Exercise directions: Among the entries below, take the line with "functional: GLLB-SC" and the line with "Ruddlesden-Popper Ba2SnO4 (space", and output them and every line between them exactly, with nothing else.

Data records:

━━━━━━━━━━━━━━━━━━━━

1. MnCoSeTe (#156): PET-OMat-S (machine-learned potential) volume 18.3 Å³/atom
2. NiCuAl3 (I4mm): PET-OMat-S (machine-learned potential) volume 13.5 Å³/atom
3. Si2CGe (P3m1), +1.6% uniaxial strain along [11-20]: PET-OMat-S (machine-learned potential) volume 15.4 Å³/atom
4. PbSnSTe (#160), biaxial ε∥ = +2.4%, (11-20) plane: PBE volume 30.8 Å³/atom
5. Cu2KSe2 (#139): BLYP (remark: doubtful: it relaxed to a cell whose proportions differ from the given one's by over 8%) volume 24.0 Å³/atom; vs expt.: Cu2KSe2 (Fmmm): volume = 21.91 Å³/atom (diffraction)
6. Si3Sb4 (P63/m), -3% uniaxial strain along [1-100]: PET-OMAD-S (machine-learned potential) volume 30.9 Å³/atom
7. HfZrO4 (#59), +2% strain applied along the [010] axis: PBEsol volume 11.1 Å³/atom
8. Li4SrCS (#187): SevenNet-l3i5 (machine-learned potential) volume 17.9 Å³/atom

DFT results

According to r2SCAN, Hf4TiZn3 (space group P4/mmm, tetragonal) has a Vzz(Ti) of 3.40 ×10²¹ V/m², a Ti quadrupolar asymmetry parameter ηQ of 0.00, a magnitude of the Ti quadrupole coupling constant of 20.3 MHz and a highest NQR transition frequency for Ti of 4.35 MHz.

━━━━━━━━━━━━━━━━━━━━

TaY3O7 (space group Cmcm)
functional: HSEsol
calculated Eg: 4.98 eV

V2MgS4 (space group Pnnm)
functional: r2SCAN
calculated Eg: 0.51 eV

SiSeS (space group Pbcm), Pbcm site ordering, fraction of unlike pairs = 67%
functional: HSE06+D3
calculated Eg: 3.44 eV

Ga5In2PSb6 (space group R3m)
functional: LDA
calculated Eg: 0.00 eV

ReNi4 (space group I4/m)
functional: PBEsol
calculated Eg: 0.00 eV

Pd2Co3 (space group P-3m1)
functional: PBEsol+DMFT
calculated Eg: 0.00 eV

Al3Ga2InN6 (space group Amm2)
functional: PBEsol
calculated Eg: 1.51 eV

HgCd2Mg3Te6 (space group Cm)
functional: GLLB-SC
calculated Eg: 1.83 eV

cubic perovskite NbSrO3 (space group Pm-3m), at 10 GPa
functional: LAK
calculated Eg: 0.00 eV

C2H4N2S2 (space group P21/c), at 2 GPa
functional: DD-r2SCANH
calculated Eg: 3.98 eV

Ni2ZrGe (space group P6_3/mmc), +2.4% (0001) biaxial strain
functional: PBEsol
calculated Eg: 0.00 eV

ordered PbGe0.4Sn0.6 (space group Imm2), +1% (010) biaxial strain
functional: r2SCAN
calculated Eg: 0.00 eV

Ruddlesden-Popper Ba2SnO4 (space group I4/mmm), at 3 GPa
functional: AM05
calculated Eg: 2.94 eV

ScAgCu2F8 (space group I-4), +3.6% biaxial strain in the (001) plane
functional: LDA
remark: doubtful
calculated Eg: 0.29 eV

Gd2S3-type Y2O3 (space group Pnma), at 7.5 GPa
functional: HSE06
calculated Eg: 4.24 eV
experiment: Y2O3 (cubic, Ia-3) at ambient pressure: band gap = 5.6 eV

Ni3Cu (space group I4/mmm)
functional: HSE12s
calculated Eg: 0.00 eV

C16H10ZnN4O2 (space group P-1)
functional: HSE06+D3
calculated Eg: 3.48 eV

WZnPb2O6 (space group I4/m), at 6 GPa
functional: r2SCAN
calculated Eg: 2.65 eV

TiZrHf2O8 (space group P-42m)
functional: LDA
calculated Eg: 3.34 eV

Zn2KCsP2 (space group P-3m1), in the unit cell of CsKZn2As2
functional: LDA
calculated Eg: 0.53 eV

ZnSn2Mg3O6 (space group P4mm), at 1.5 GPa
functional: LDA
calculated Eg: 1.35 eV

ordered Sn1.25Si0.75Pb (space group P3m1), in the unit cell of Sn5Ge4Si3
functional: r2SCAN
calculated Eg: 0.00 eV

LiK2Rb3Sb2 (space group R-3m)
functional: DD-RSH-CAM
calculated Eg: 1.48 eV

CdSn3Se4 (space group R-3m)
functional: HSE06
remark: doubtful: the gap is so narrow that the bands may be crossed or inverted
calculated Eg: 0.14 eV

━━━━━━━━━━━━━━━━━━━━

Written solution:
functional: GLLB-SC
calculated Eg: 1.83 eV

cubic perovskite NbSrO3 (space group Pm-3m), at 10 GPa
functional: LAK
calculated Eg: 0.00 eV

C2H4N2S2 (space group P21/c), at 2 GPa
functional: DD-r2SCANH
calculated Eg: 3.98 eV

Ni2ZrGe (space group P6_3/mmc), +2.4% (0001) biaxial strain
functional: PBEsol
calculated Eg: 0.00 eV

ordered PbGe0.4Sn0.6 (space group Imm2), +1% (010) biaxial strain
functional: r2SCAN
calculated Eg: 0.00 eV

Ruddlesden-Popper Ba2SnO4 (space group I4/mmm), at 3 GPa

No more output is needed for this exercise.